Could it be that, after over 11 years of the Labour Government's making a complete dog's breakfast of almost everything it touches, we just haven't the energy to complain any more? Do you, like me, notice how disasters and failures that, a couple of decades ago would have resulted in the immediate execution of a minister, and possibly even worse than that, instead pass almost without comment, because we have become so resigned to being governed in this third-rate way?

This must be the case, for I can think of no other reason why the appalling Ed Balls, the Schools Secretary, still has his bottom on the Consolidated Fund this morning. Why, when one in five primary schools has not had its Sats results and the entire credibility of the testing system is in ruins, does this man remain in office? He is not the Health Secretary, or the Immigration Secretary, or the Corned Beef Secretary. He is the Schools Secretary. That means, unless somebody is keeping something rather important from us, that schools and the means of regulating them are his responsibility, and he has failed. That is not, though, the way Mr Balls sees it.

He has perfected the approach that so disgusts millions of voters, and which sets an atrocious example to our country today: he blames somebody else, and with maximum indignation. Rather than arguing, as used to be the case in high office, that the buck stopped with him, he instead proclaims that he is "angry" and "upset" with ETS, the firm which marks the papers. He says he wants "an explanation about why ETS has not delivered on its obligations". I am sure I am not the only one who would also like an explanation of why this bombastic little man has not delivered on his.

But this, of course, neglects an important consideration. Mr Balls is special and he is different. He is the anointed of Gordon Brown and he expects, God help us, to be the next prime minister. He has, as many who have met him readily testify, the sort of charm that curdles milk. His belief in himself is epic; sadly, it is a belief that recognises no scintilla of fallibility. Therefore, when something goes wrong, it cannot possibly, or feasibly, be Mr Balls's fault.

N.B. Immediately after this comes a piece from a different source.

Simulation summary

PBEsol gives Ti$_4$CSb$_2$P in P$\bar{3}$m1, trigonal a bulk resistivity at room temperature of 53.0 μΩ-cm.
LDA predicts that ordered Ta$_{0.5}$Nb$_{0.5}$Ni$_3$ in Cmmm, orthorhombic has a formation enthalpy of -0.38 eV per atom.
r2SCAN predicts that TiAl3 in P63/mmc has a formation enthalpy of -0.36 eV per atom. Experiment gives TiAl3 (I4/mmm) a formation enthalpy of -148 kJ/mol (at 298 K, by direct reaction calorimetry).
r2SCAN gives 1T-vanadium disulfide (+2.25% shear strain between [11-20] and [0001]) a total magnetic moment per atom of 0.33 μ_B/atom.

This is not an isolated incident of Mr Balls's recklessness and foolishness. How can we forget his disgraceful attack on faith schools earlier this year, where he either invented or exaggerated faults with them in order to do down establishments that by and large achieve much better results than the comprehensive system he and his sort worship so intently?

Mr Balls couldn't care less about how schools are actually run. He wants to leave as his monument, when he ceases to be Schools Secretary, the fact that he furthered the socialist, anti-elitist creed. That will help wreck the life chances of scores of thousands of children, but it will make him the hero of the most bigoted, ignorant, spiteful and narrow-minded sect within his own party.

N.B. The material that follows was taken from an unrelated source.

{"compound": "monoclinic Sb3AlNAs3", "space_group": "Cm", "system": "-3% (001) biaxial strain", "method": "r2SCAN", "remark": "doubtful: it relaxed to a cell whose proportions differ from the given one's by over 8%; without LO-TO splitting", "highest-frequency Γ mode without LO–TO splitting [1/cm]": 683}
{"compound": "tetragonal TiAu4Al3", "space_group": "P4/mmm", "method": "r2SCAN", "mean density of states in a window of roughly ±0.2 eV centred on EF [states/eV per atom]": 0.302}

We are so poorly governed today not least because, when ministers fail, it is now acceptable for them to blame someone further down the food chain. Their colleagues, who are all in the same boat, encourage this. For what do they do if they lose their jobs? Who would employ someone even supposedly so clever as Mr Balls, given his record of achievement? Would you want him on your board of directors, or on the board of a company in which you or your pension fund held shares?

Schools' rankings in league tables will be unfairly affected by the failure to mark the Sats papers properly. The reputations of teachers may be called into question. Bad decisions about children's futures may be made. If Mr Balls could stop playing politics and thinking about himself, he might see these matters are not trivial. Unlike him.